Choosing the right site for your physical store is critical decision for an online retailer that wants to add bricks to clicks.
Open a physical store for your online business
The reasons why online retailers are starting to open Brick and Mortar Stores were mentioned previously in this blog (http://bricks2clicks.co.za/?p=260). However, once an online retailer has decided to open a physical store, choosing the right site will help to ease the integration process with her online business.
Kenny Kline proposes that retailers do the following when choosing a site for their shop:
Outline the business needs
The type of retail business you have will determine the site and location you need. If you offer a large variety of merchandise online, then a physical shop with space can serve as a warehouse. Other factors to consider when choosing a site are zoning requirements and whether you anticipate needing deliveries, making shipments, or attracting walk-in customers.
Know your customers
Before renting or purchasing a space, it’s critical to have an understanding of your ideal customer. It is important for most retailers that their businesses are in proximity to potential customers. Retailers should therefore take time to evaluate prospective locations based on demographic data. Insight into the age, education levels, economic base, and other characteristics of the people living nearby are important.
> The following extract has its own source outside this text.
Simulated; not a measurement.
{"material": "P4/nmm ZrSiS(001) on F-43m AlP(100)", "family": "metals on semiconductors and insulators", "design": {"substrate": "AlP", "film": "ZrSiS", "fit": 1}, "method": "One abrupt interface between two stoichiometric slabs in vacuum, at 0 K, with the film strained to the substrate. Indices are on the axes of each space group's standard setting. Each crystal was relaxed beforehand in r²SCAN+rVV10 in VASP. The learned potential PET-MAD ranked its faces and endings, and with D3 chose the arrangement, and but for magnetic metals and some other magnets set the film's thinning and inner displacements and each slab's far face, which DFT holds as they are. r²SCAN+rVV10 in our DFT code (PAW, 480 eV, dipole correction) relaxed up to 6 Å on each side of the interface, and the same atoms of each slab alone, for up to three pairs of endings. The values are those of the pair with the highest work of separation less the cost of its two cuts, which is the potential's less what the bare slabs gain in DFT. Band edges are those of the unstrained bulk crystals in HSE06, plus any spin–orbit shift from r²SCAN in VASP, lined up by the atoms' potentials in each slab's middle, and followed to the interface along any field there.", "check_against_measurements": {"summary": "The barriers were compared with published measurements on 249 pairs, whatever face was measured and with a pair's two barriers related by its measured gap, and were 0.45 eV off for electrons and 0.53 for holes (root mean square), with the largest misses on wide gaps. Their differences between two substrates under one metal beat predicting none, though for electrons only narrowly without the gaps of over 5 eV, but those between two metals on one substrate didn't: they were 0.44 eV off against 0.38, though 70% of those measured at 0.2 eV or more had the right sign. The works were compared with those of 62 pairs, mostly from liquid drops on ceramics or glass and then raised by 28% (the median by which the solid metals' calculated surface energies exceed their liquids' measured surface tensions), and were 0.76 J/m² too high on average, most of all on nitrides, SiC and diamond, and their differences were worse than predicting none (1.04 against 0.54 J/m²). The dipole is unchecked. Where two metals' barriers were calculated to differ by 0.65 eV or more, the measured difference was typically a third of that, so a ranking of metals is the calculation's, and may not hold in real contacts. The 25 electron barriers that were calculated at 0.6 eV or less, with 1.5 eV or more for holes, were 0.5 eV too low on average. About a fifth of the library was added after this comparison: most of its magnets, ordered alloys and semimetals, every crystal of over 24 atoms, and those with Pr, Nd or a noble gas. Eleven electron barriers with those metals, seven of them Cr's, were then 0.77 eV off, or 0.43 without Cr on BN, which was 2.2 eV too low. Three more were stopped unfinished.", "properties": {"electron barrier": {"bar": "missed, with an error in a change of substrate of 0.63 eV, against a bar of 0.40 and 1.31 for predicting no change", "least_change_taken_as_resolved": "0.65 eV"}, "hole barrier": {"bar": "missed, with an error in a change of substrate of 0.80 eV, against a bar of 0.40 and 1.71 for predicting no change", "least_change_taken_as_resolved": "0.8 eV"}}, "failed": {"a barrier's change between two metals on one substrate": "an error of 0.44 eV, against a bar of 0.40 and 0.38 for predicting no change", "work of separation": "an error in a change of 1.04 J/m², against a bar of 0.45 and 0.54 for predicting no change"}}, "known_limit": "Against measurements of liquid metals on crystals with a gap, this method's works of separation did worse than predicting no change. They are those of ideal, clean faces, and can be many times the measured ones, above all on diamond, SiC and nitrides. Our DFT code often warns that a k-mesh, which is shifted off Γ, lacks the crystal's symmetry. For 107 bulk crystals with that warning, the HSE06 gaps were within 0.1 eV of VASP's. Its effect on the slabs is untested.", "warnings": ["Nothing tests how far the two crystals would react in time, or whether this interface could be grown. Other faces, endings or oxygen contents can give very different values."], "caution": "Some of these results are doubtful; see the notes after them.", "substrate": {"formula": "AlP", "space_group": "F-43m", "lattice_lengths_A": [5.464, 5.464, 5.464], "face": "(100)", "cells_in_the_ending": 2, "outer_planes_before_relaxing": "Al, P₂ at 1.4 Å, Al₂ at 2.7 Å", "on_the_relaxed_bare_face": "each element's outermost atom lies at a depth of 0.0 Å for Al and 0.0 Å for P", "hse06_gap_eV": 2.27, "r2scan_rvv10_gap_without_spin_orbit_coupling_eV": 1.86, "spin_orbit_coupling_included": false, "bare_ionisation_energy_eV": 6.1, "bare_electron_affinity_eV": 3.84}, "film": {"formula": "ZrSiS", "space_group": "P4/nmm", "lattice_lengths_A": [3.544, 3.544, 8.116], "face": "(001)", "cells_in_the_ending": 1, "outer_planes_before_relaxing": "S, Zr at 0.9 Å", "on_the_relaxed_bare_face": "each element's outermost atom lies at a depth of 0.0 Å for S, 1.0 Å for Zr and 3.2 Å for Si", "note": "The lattice lengths are the unstrained crystal's, and the bare levels the strained film's.", "bare_work_function_eV": 4.82}, "fit": "5 cells of ZrSiS(001) on 4 of AlP(100), with [2-10] along [01-1], in 59.7 Å² and 116 atoms; the film is strained by −2.5% and −2.5% in the plane and +2.6% along its normal", "values": {"electron_barrier_eV": 1.81, "hole_barrier_eV": 0.46, "work_of_separation_J_per_m2": 0.43, "shortest_distance_across_A": 2.42, "interface_dipole_eV": -0.83}, "standard_errors": {}, "definitions": {"electron_barrier_eV": "The substrate's conduction edge less the Fermi level.", "hole_barrier_eV": "The Fermi level less the substrate's valence edge.", "work_of_separation_J_per_m2": "The energy to part the interface into two relaxed slabs, with the film still strained.", "shortest_distance_across_A": "The shortest distance between an atom of the substrate and one of the film.", "interface_dipole_eV": "How far joining raises the film's levels against the substrate's, from where a common vacuum level puts them."}, "search": ["the learned potential PET-MAD, with D3's dispersion, relaxed 32 placings of 2 pairs of endings, and has a work of separation of 0.47 J/m² for this one", "AlP(100) is made neutral by a partly filled outer plane, and ends, before relaxing and in 2 cells of its face, in Al, P₂ at 1.4 Å, Al₂ at 2.7 Å", "ZrSiS ends, before relaxing and in one cell of its face, in S, Zr at 0.9 Å"], "other_endings": ["in the same DFT with AlP ending in P, Al₂ at 1.4 Å, P₂ at 2.7 Å, which ranks 0.39 J/m² behind: electron barrier 0.97 eV, hole barrier 1.29 eV, dipole −1.26 eV and work of separation 0.34 J/m², with a bare ionisation energy of 7.37 eV for AlP and S–P nearest across (its joined cell's furthest atom, of P, moved 0.56 Å; less sure, for a field in a slab and states deep in a bare slab's gap)"], "bonding": "shortest distance across 2.42 Å (S–Al, the film's atom first); contacts within 1.17 times their covalent radii and 0.7 Å of both atoms' shortest: S–Al 3.3 per nm² at 2.42 Å", "structure": {"cell_A": [[0.0, 7.727, 0.0], [-7.727, 0.0, 0.0], [0.0, 0.0, 48.0]], "symbols": "Al P P Al Al P P Al Al P P Al Al P P Al Al P P Al Al P P Al Al P P Al Al P P Al Al P P Al Al P P Al Al P P Al Al P P Al Al P P Al Al P P Al S Zr Si Si Zr S S Zr Si Si Zr S S Zr Si Si Zr S S Zr Si Si Zr S S Zr Si Si Zr S S Zr Si Si Zr S S Zr Si Si Zr S S Zr Si Si Zr S S Zr Si Si Zr S S Zr Si Si Zr S", "substrate_atoms": 56, "positions_from_the_learned_potential_A": [[-5.79, 1.93, 6.97], [-1.93, 3.62, 6.94], [-5.79, 4.12, 6.94], [-7.73, 0.0, 8.35], [-0.0, 3.86, 8.35], [-0.02, 5.79, 9.74], [-7.71, 1.93, 9.74], [-1.93, 5.8, 11.11], [-1.93, 1.93, 11.09], [-1.93, 3.86, 12.47], [-5.8, 3.86, 12.47], [-3.86, 3.86, 13.83], [0.0, 3.86, 13.83], [0.0, 5.8, 15.2], [0.0, 1.93, 15.2], [-5.8, 1.93, 16.56], [-1.93, 1.93, 16.56], [-1.93, 3.86, 17.93], [-5.8, 3.86, 17.93], [-3.87, 3.84, 19.31], [-0.0, 3.85, 19.31], [-7.72, 5.79, 20.63], [-7.72, 1.93, 20.68], [-1.93, 5.79, 22.0], [-1.93, 1.93, 22.08], [-2.01, 3.9, 23.41], [-5.49, 3.9, 23.44], [-7.61, 4.21, 24.07], [-1.93, 5.8, 6.97], [-5.79, 7.48, 6.94], [-1.93, 0.25, 6.94], [-3.86, 3.86, 8.35], [-3.86, 7.72, 8.35], [-3.88, 1.93, 9.74], [-3.85, 5.79, 9.74], [-5.79, 1.93, 11.11], [-5.8, 5.79, 11.09], [-5.8, 0.0, 12.47], [-1.93, 0.0, 12.47], [0.0, 0.0, 13.83], [-3.86, 0.0, 13.83], [-3.86, 1.93, 15.2], [-3.86, 5.8, 15.2], [-1.93, 5.8, 16.56], [-5.8, 5.8, 16.56], [-5.8, 0.0, 17.93], [-1.93, 0.0, 17.93], [-7.72, 0.01, 19.31], [-3.86, 0.01, 19.31], [-3.87, 1.93, 20.69], [-3.87, 5.79, 20.62], [-5.8, 1.93, 22.11], [-5.79, 5.79, 22.02], [-6.1, 7.69, 23.44], [-1.85, 7.69, 23.41], [-3.98, 7.37, 24.07], [-0.38, 2.7, 41.06], [-7.33, 5.02, 40.06], [-1.15, 4.24, 37.88], [-6.56, 3.47, 37.88], [-0.38, 2.7, 35.7], [-7.33, 5.01, 34.77], [-0.38, 2.7, 32.71], [-7.33, 5.02, 31.78], [-1.15, 4.25, 29.6], [-6.56, 3.48, 29.59], [-0.39, 2.67, 27.46], [-7.38, 5.0, 26.34], [-5.01, 4.25, 41.06], [-4.24, 6.56, 40.06], [-5.79, 5.79, 37.88], [-3.47, 5.02, 37.88], [-5.02, 4.24, 35.7], [-4.24, 6.56, 34.77], [-5.02, 4.25, 32.71], [-4.24, 6.56, 31.78], [-5.79, 5.79, 29.56], [-3.48, 5.02, 29.59], [-5.0, 4.22, 27.39], [-4.2, 6.59, 26.34], [-6.56, 7.34, 41.06], [-5.79, 1.93, 40.06], [-7.33, 1.15, 37.88], [-5.02, 0.38, 37.88], [-6.56, 7.33, 35.7], [-5.79, 1.92, 34.77], [-6.56, 7.34, 32.71], [-5.79, 1.93, 31.78], [-7.33, 1.15, 29.61], [-5.02, 0.38, 29.59], [-6.58, 7.37, 27.39], [-5.79, 1.93, 26.44], [-3.47, 1.16, 41.06], [-2.69, 3.47, 40.06], [-4.24, 2.7, 37.88], [-1.92, 1.93, 37.88], [-3.47, 1.15, 35.7], [-2.7, 3.47, 34.77], [-3.47, 1.16, 32.71], [-2.7, 3.47, 31.78], [-4.25, 2.71, 29.61], [-1.93, 1.93, 29.63], [-3.46, 1.19, 27.46], [-2.7, 3.47, 26.48], [-1.92, 5.79, 41.06], [-1.15, 0.38, 40.06], [-2.7, 7.33, 37.88], [-0.38, 6.56, 37.88], [-1.93, 5.79, 35.7], [-1.15, 0.38, 34.77], [-1.93, 5.79, 32.71], [-1.15, 0.38, 31.78], [-2.7, 7.34, 29.6], [-0.38, 6.56, 29.59], [-1.93, 5.79, 27.44], [-1.15, 0.39, 26.48]], "relaxed_positions_A": [[-5.79, 1.93, 6.97], [-1.93, 3.62, 6.94], [-5.79, 4.12, 6.94], [-7.73, 0.0, 8.35], [-0.0, 3.86, 8.35], [-0.02, 5.79, 9.74], [-7.71, 1.93, 9.74], [-1.93, 5.8, 11.11], [-1.93, 1.93, 11.09], [-1.93, 3.86, 12.47], [-5.8, 3.86, 12.47], [-3.86, 3.86, 13.83], [0.0, 3.86, 13.83], [0.0, 5.8, 15.2], [0.0, 1.93, 15.2], [-5.8, 1.93, 16.56], [-1.93, 1.93, 16.56], [-1.93, 3.86, 17.93], [-5.8, 3.86, 17.93], [-3.87, 3.84, 19.31], [-0.0, 3.85, 19.3], [-7.72, 5.79, 20.63], [-7.72, 1.94, 20.71], [-1.93, 5.8, 21.99], [-1.93, 1.93, 22.09], [-2.01, 3.91, 23.43], [-5.45, 3.92, 23.46], [-7.59, 4.27, 24.05], [-1.93, 5.8, 6.97], [-5.79, 7.48, 6.94], [-1.93, 0.25, 6.94], [-3.86, 3.86, 8.35], [-3.86, 7.72, 8.35], [-3.88, 1.93, 9.74], [-3.85, 5.79, 9.74], [-5.79, 1.93, 11.11], [-5.8, 5.79, 11.09], [-5.8, 0.0, 12.47], [-1.93, 0.0, 12.47], [0.0, 0.0, 13.83], [-3.86, 0.0, 13.83], [-3.86, 1.93, 15.2], [-3.86, 5.8, 15.2], [-1.93, 5.8, 16.56], [-5.8, 5.8, 16.56], [-5.8, 0.0, 17.93], [-1.93, 0.0, 17.93], [-7.72, 0.03, 19.31], [-3.86, 0.02, 19.3], [-3.87, 1.92, 20.71], [-3.87, 5.8, 20.63], [-5.79, 1.93, 22.13], [-5.79, 5.8, 22.01], [-6.13, 7.67, 23.47], [-1.85, 7.68, 23.44], [-3.99, 7.32, 24.05], [-0.38, 2.7, 41.11], [-7.33, 5.02, 40.11], [-1.15, 4.24, 37.93], [-6.56, 3.47, 37.93], [-0.38, 2.7, 35.75], [-7.34, 5.02, 34.82], [-0.38, 2.7, 32.76], [-7.34, 5.02, 31.83], [-1.16, 4.25, 29.63], [-6.56, 3.48, 29.62], [-0.39, 2.67, 27.48], [-7.38, 5.0, 26.35], [-5.02, 4.25, 41.11], [-4.24, 6.57, 40.11], [-5.79, 5.79, 37.93], [-3.47, 5.02, 37.93], [-5.02, 4.24, 35.75], [-4.25, 6.56, 34.82], [-5.02, 4.25, 32.76], [-4.25, 6.57, 31.83], [-5.79, 5.79, 29.6], [-3.48, 5.02, 29.62], [-5.01, 4.22, 27.42], [-4.2, 6.59, 26.35], [-6.56, 7.34, 41.11], [-5.79, 1.93, 40.11], [-7.34, 1.15, 37.93], [-5.02, 0.38, 37.93], [-6.56, 7.33, 35.75], [-5.79, 1.93, 34.82], [-6.56, 7.34, 32.76], [-5.79, 1.93, 31.83], [-7.33, 1.16, 29.64], [-5.02, 0.38, 29.62], [-6.58, 7.36, 27.42], [-5.79, 1.93, 26.45], [-3.47, 1.16, 41.11], [-2.7, 3.48, 40.11], [-4.25, 2.7, 37.93], [-1.93, 1.93, 37.93], [-3.47, 1.15, 35.75], [-2.7, 3.47, 34.82], [-3.47, 1.16, 32.76], [-2.7, 3.48, 31.83], [-4.25, 2.7, 29.64], [-1.93, 1.93, 29.64], [-3.47, 1.19, 27.48], [-2.72, 3.46, 26.48], [-1.92, 5.79, 41.11], [-1.15, 0.39, 40.11], [-2.7, 7.34, 37.93], [-0.38, 6.56, 37.93], [-1.93, 5.79, 35.75], [-1.15, 0.38, 34.82], [-1.93, 5.79, 32.76], [-1.16, 0.38, 31.83], [-2.7, 7.33, 29.63], [-0.38, 6.57, 29.62], [-1.93, 5.79, 27.46], [-1.14, 0.4, 26.48]], "largest_force_eV_per_A": 0.014}, "notes_on_the_results": {"warnings": ["AlP's bare levels, and so the dipole, are those of its partly filled plane, and may be far from a real surface's. So may the line-up, where the crystals hardly bond.", "ZrSiS has few states at its Fermi level, which its faces, strain or doping can therefore move, and it's calculated without spin–orbit coupling.", "Alone, the slab of AlP has rearranged, moving an atom of Al by 1.2 Å. Its bare levels are that slab's, and the work is measured against it."]}, "run_times": ["structure search with the learned potential PET-MAD and D3 (116 atoms): 211 s on 16 vCPUs (AMD EPYC).", "r²SCAN+rVV10 potentials and edges of a bulk crystal in our DFT code (2 atoms): 12 s on 16 vCPUs (AMD EPYC).", "HSE06 band edges of a bulk crystal in our DFT code (2 atoms): 4 s on 16 vCPUs (AMD EPYC).", "r²SCAN+rVV10 relaxation of a slab in our DFT code, 5 runs (56 to 116 atoms): 30 to 125 s each on 16 vCPUs (AMD EPYC, Intel Xeon).", "r²SCAN+rVV10 single point of a slab in our DFT code, 2 runs (116 atoms): 269 to 295 s each on 60 vCPUs (Intel Xeon).", "r²SCAN+rVV10 single point of a slab in our DFT code, 3 runs (56 to 60 atoms): 69 to 279 s each on 16 vCPUs (AMD EPYC, Intel Xeon)."]}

Consider accessibility and safety
Retailers need to make sure that customers will find it easy to park their vehicles and safe to walk to your retail site. Delivery and courier trucks should have easy access to the warehouse with safe parking space. Employees should also have a safe place to park the vehicles. Employing security personnel should be considered in some areas.
Cultivate a brand
A retailer’s physical location serves as the first impression it will make on potential customers. People’s impressions of the building and its surroundings will influence their perception of your brand, so think carefully about what potential locations might say about your business.
Outsmart the competition
Explore the area to get a sense of nearby businesses, including their customer demographics, accessibility, and whether or not they might provide auxiliary services to clients or employees. Then decide whether their presence might hurt or facilitate the company’s prospects.
If you hope to expand retail space or hire more employees down the road, then seek out a building of an appropriate size. At the same time, keep in mind that there’s no sense in taking on more space than the business can reasonably fill. More space typically comes with a larger cost. Weigh future goals with present realities when making any decisions on size.